Below are records; reproduce exactly the lines from the one that has "Q: What does DFT (PBEsol) give for tetragonal" through the one that has "A: The density is 5.555", ends included, and nothing more.

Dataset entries
■ ■ ■ ■ ■ ■ ■

{"compound": "cubic Cl6CsMg2Rb", "space_group": "Fm-3m", "method": "rev-vdW-DF2", "energy of mixing from RbMgCl3 and CsMgCl3 in the Pm-3m structure [meV/atom]": 1.563}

Within r2SCAN+rVV10, C5H5ClN2 [P2_1/c, no. 14] is found to have a mean electron mass of 7.60 m_e.
Within hybrid DFT (HSE06), Li5Ni5Sn2O12 [C2, no. 5] is found to have a calculated least direct gap of 1.99 eV and a calculated band gap with spin-orbit coupling of 1.96 eV.
Within r2SCAN+rVV10, Cs2SrEuSb2 [P-4m2, no. 115] is found to have a largest spin moment within a sphere of 6.95 μB.
Hf2Ti3In3 [Immm, no. 71] was studied in DFT (r2SCAN), where its plasma frequency equals 2.18 eV, its rms Fermi velocity equals 2.72 ×10⁵ m/s, its resistivity times mean free path equals 29.9 ×10⁻¹⁶ Ω m², its lowest plasma frequency equals 1.76 eV, its highest plasma frequency equals 2.82 eV and its resistivity times mean free path along best axis equals 19.3 ×10⁻¹⁶ Ω m².
Ba3MgZn [Cmcm, no. 63] was studied in DFT (r2SCAN), where its absorption of a small sphere in water (400 to 700 nm) equals 37 μm²/μm³ and its absorption of a small sphere in water (700 to 1350 nm) equals 8.5 μm²/μm³.
Within r2SCAN+U+rVV10, Rb2NiBr4Cl2 [I4/mmm] is found to have an interband ε2 (3 eV) of 3.0 and an interband ε2 (5 eV) of 1.1.
MgZn2Ga2 [I4/mmm, no. 139] was studied in DFT (r2SCAN), where its width of hyperbolic range equals 0.16 eV and its mean interband ε2 from 800 to 2500 nm equals 15.
Within r2SCAN+rVV10, K3PbCe3S8 [R-3m, no. 166] is found to have a volume of 28.6 Å³/atom.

First-principles data

| formula | system | method | length of the shortest adsorbate-to-surface O-Cu bond [Å] | largest adsorption-induced change in Si-O bond length [Å] | largest adsorption-induced change in C-O bond length [Å] |
|---|---|---|---|---|---|
| Si(OH)(OtBu)3 adsorbed on bare Cu(111) | coverage 0.67 × 10¹⁴ cm⁻², molecular state | r²SCAN+rVV10 | 2.11 | 0.027 | 0.013 |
Compound; Symmetry; Method; Remark; Result; experimental value
cubic KTaO3; -; r2SCAN meta-GGA; -; "hole mass in the heaviest direction 2.02 mₑ; holes' distance to the next band at their edge 0.00 eV; holes' least distance to the next band, among the states near their edge 0.00 eV; distance from the holes' edge to the other spin's 0.00 eV"; -
GeSi2As3; Cmc2_1, orthorhombic; r2SCAN+rVV10; -; "hole mass in the heaviest direction 0.73 mₑ; holes' distance to the next band at their edge 1.25 eV; holes' least distance to the next band, among the states near their edge 1.15 eV; distance from the holes' edge to the other spin's 0.00 eV"; -
WSBr; F-43m, cubic; r2SCAN+rVV10; -; "hole mass in the heaviest direction 7.83 mₑ; holes' distance to the next band at their edge 0.00 eV; holes' least distance to the next band, among the states near their edge 0.00 eV; distance from the holes' edge to the other spin's 0.00 eV"; -
1T-HfSe2; -; r2SCAN+rVV10; -; "hole mass in the heaviest direction 0.70 mₑ; holes' distance to the next band at their edge 0.00 eV; holes' least distance to the next band, among the states near their edge 0.00 eV; distance from the holes' edge to the other spin's 0.00 eV"; -
NaAgGaAlO4; P3m1, trigonal; r2SCAN+rVV10; or more; hole mass in the heaviest direction 50 mₑ; -
ordered CoSb2.25As0.75; R3, rhombohedral; r2SCAN+rVV10; -; "hole mass in the heaviest direction 0.13 mₑ; holes' distance to the next band at their edge 0.86 eV; holes' least distance to the next band, among the states near their edge 0.74 eV; distance from the holes' edge to the other spin's 0.00 eV"; -
Si; Imma, orthorhombic; r2SCAN meta-GGA; -; "hole mass in the heaviest direction 0.49 mₑ; holes' distance to the next band at their edge 0.13 eV; holes' least distance to the next band, among the states near their edge 0.06 eV; distance from the holes' edge to the other spin's 0.00 eV"; Si (phase not stated): hole mass 0.16 m_e (lowest hole mass)
Hf3O3N2; Cmcm, orthorhombic; r2SCAN meta-GGA; -; "hole mass in the heaviest direction 2.38 mₑ; holes' distance to the next band at their edge 0.17 eV; holes' least distance to the next band, among the states near their edge 0.11 eV; distance from the holes' edge to the other spin's 0.00 eV"; -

Simulation summary

ordered Mg0.5Zn0.5S (P-4m2), (001) biaxial strain, ε = +1.5% by DFT-PBEsol → atomic volume 21.0 A^3/atom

Task: estimate the DFT (PBEsol) result for rhombohedral SbGaPAs (No. 160).
Answer: density 4.647 g/cm³, mean distance to the nearest neighbour 2.464 Å, lattice constant a 3.907 Å, lattice constant c 24.11 Å and mean distance from the Sb site to its 4 nearest neighbours 2.837 Å

Task: estimate the DFT (PBEsol) result for cubic KBaZrNbO6 (No. 216) (+0.8% biaxial strain in the (001) plane).
Answer: density 5.470 g/cm³, mean distance to the nearest neighbour 2.188 Å, shortest distance from Ba to its first shell of neighbours 2.899 Å, longest distance from Ba to its first shell of neighbours 2.916 Å and strain normal to the (001) plane -0.364 %

Q: What does PBE+D3(BJ) give for AlB2As3 (P-3m1)?
A: The density is 4.678 g/cm³, the mean distance to the nearest neighbour is 2.081 Å, the lattice constant a is 3.359 Å, the lattice constant c is 19.87 Å and the mean distance from the As site to its 3 nearest neighbours is 2.196 Å.

Task: estimate the DFT (r2SCAN) result for orthorhombic ordered InP0.4As0.6 (No. 44).
Answer: density 5.218 g/cm³, mean distance to the nearest neighbour 2.588 Å, lattice constant a 4.265 Å, lattice constant b 21.32 Å, lattice constant c 6.027 Å and mean distance from the In site to its 4 nearest neighbours 2.611 Å

Q: What does DFT (PBEsol) give for trigonal FeMo2 (No. 164) (P-3m1 order with 67% unlike pairs)?
A: The density is 9.842 g/cm³, the mean distance to the nearest neighbour is 2.585 Å, the lattice constant a is 4.288 Å and the lattice constant c is 5.250 Å.

Q: What does DFT (PBEsol) give for tetragonal Ca2NbPbO6 (No. 123)?
A: The density is 5.555 g/cm³, the mean distance to the nearest neighbour is 2.190 Å, the lattice constant a is 4.133 Å, the lattice constant c is 8.334 Å and the mean distance from the Ca site to its 12 nearest neighbours is 2.933 Å.

Q: What does DFT (PBEsol) give for orthorhombic Mn3PtZn4 (No. 65)?
A: The density is 9.767 g/cm³, the mean distance to the nearest neighbour is 2.607 Å, the lattice constant a is 7.222 Å, the lattice constant b is 7.740 Å, the lattice constant c is 3.780 Å and the mean distance from the Pt site to its 12 nearest neighbours is 2.668 Å.

Task: estimate the DFT (r2SCAN) result for ThCr2Si2-type SrPd2Sb2 (I4/mmm).
Answer: density 7.587 g/cm³, mean distance to the nearest neighbour 2.851 Å, lattice constant a 4.649 Å, lattice constant c 11.02 Å and mean distance from the Sb site to its 5 nearest neighbours 2.712 Å
Measurements on SrPd2Sb2 (I4/mmm) find a = 4.588, c = 10.737 Å (high-temperature form, ThCr2Si2 type).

We ran r2SCAN meta-GGA on neutral $\mathrm{Sn_{Se}}$ (next to 3 Ge and 3 Sn) in Sn$_{3}$Ge$_{4}$Se$_{2}$Te$_{5}$ [Cm, no. 8] (relative to the pure elements, supercell of 42 atoms) and found that its formation energy E$_{f}$ is 1.56 eV. When neutral $\mathrm{V_{C}}$ in Cr$_{2}$W$_{2}$CN$_{3}$ [P$\bar{6}$m2, no. 187] (relative to the pure elements, supercell of 32 atoms) is calculated with optB88-vdW (remark: doubtful: it includes the strain energy of another functional's geometry), the formation energy E$_{f}$ is 0.57 eV.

Simulation summary

Within DFT (PBEsol), InPbI3 (Cmcm) is found to have an atomic volume of 39.1 Å3/atom. When BaO6Br2 (C2/c) is measured, the volume is 17.99 Å³/atom (diffraction). BaO₆Br₂ (C2/c) was studied in PBE0, where its atomic volume equals 18.8 Å3/atom. TiW₅N₆ (P3m1) was studied in MACE-MPA-0 (machine-learned potential), where its atomic volume equals 11.8 Å3/atom. Within DFT (r2SCAN), W₃Ge (Pm-3n) is found to have an atomic volume of 15.3 Å3/atom. Cu₁₂WMg₃ (P4/mmm) was studied in DFT (r2SCAN), where its atomic volume equals 13.0 Å3/atom. Within DFT (r2SCAN), Pt₃NiMgS₅O₃ (Cm) is found to have an atomic volume of 16.8 Å3/atom. Within DFT (r2SCAN), CrMo₂NbN₄ (P3m1) is found to have an atomic volume of 9.8 Å3/atom. Ca4O2TeSe (Amm2) was studied in DFT (r2SCAN), where its atomic volume equals 22.8 Å3/atom. Ag₆Ni (I4/mmm) was studied in MACE-MPA-0 (machine-learned potential), where its atomic volume equals 17.0 Å3/atom. Experiment gives RhPb2 (I4/mcm) a volume of 21.64 Å³/atom (diffraction). RhPb2 (Fm-3m) was studied in rSCAN, where its atomic volume equals 24.2 Å3/atom. Within vdW-DF2, CuRh₈ (I4/mmm) (pressure: 8 GPa) is found to have an atomic volume of 14.6 Å3/atom. ordered Si₁.₅Ge₀.₅C (Cm) was studied in DFT-LDA, where its atomic volume equals 12.8 Å3/atom. Ni₂IrTiGe₂ (P4mm) was studied in DFT (PBEsol), where its atomic volume equals 13.3 Å3/atom. Within MACE-MPA-0 (machine-learned potential), TaSi₂C₃ (P3m1) (pressure: 6 GPa) is found to have an atomic volume of 11.4 Å3/atom. When unstrained Ga2La (P6/mmm) is measured, the volume is 23.79 Å³/atom (diffraction). Ga₂La (P6/mmm) (-2% [1-100] uniaxial strain) was studied in DFT-LDA, where its atomic volume equals 22.3 Å3/atom. NbTaO₅ (Pm) was studied in DFT (r2SCAN), where its atomic volume equals 13.8 Å3/atom.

■ ■ ■ ■ ■ ■ ■

■ Answer box ■
Q: What does DFT (PBEsol) give for tetragonal Ca2NbPbO6 (No. 123)?
A: The density is 5.555 g/cm³, the mean distance to the nearest neighbour is 2.190 Å, the lattice constant a is 4.133 Å, the lattice constant c is 8.334 Å and the mean distance from the Ca site to its 12 nearest neighbours is 2.933 Å.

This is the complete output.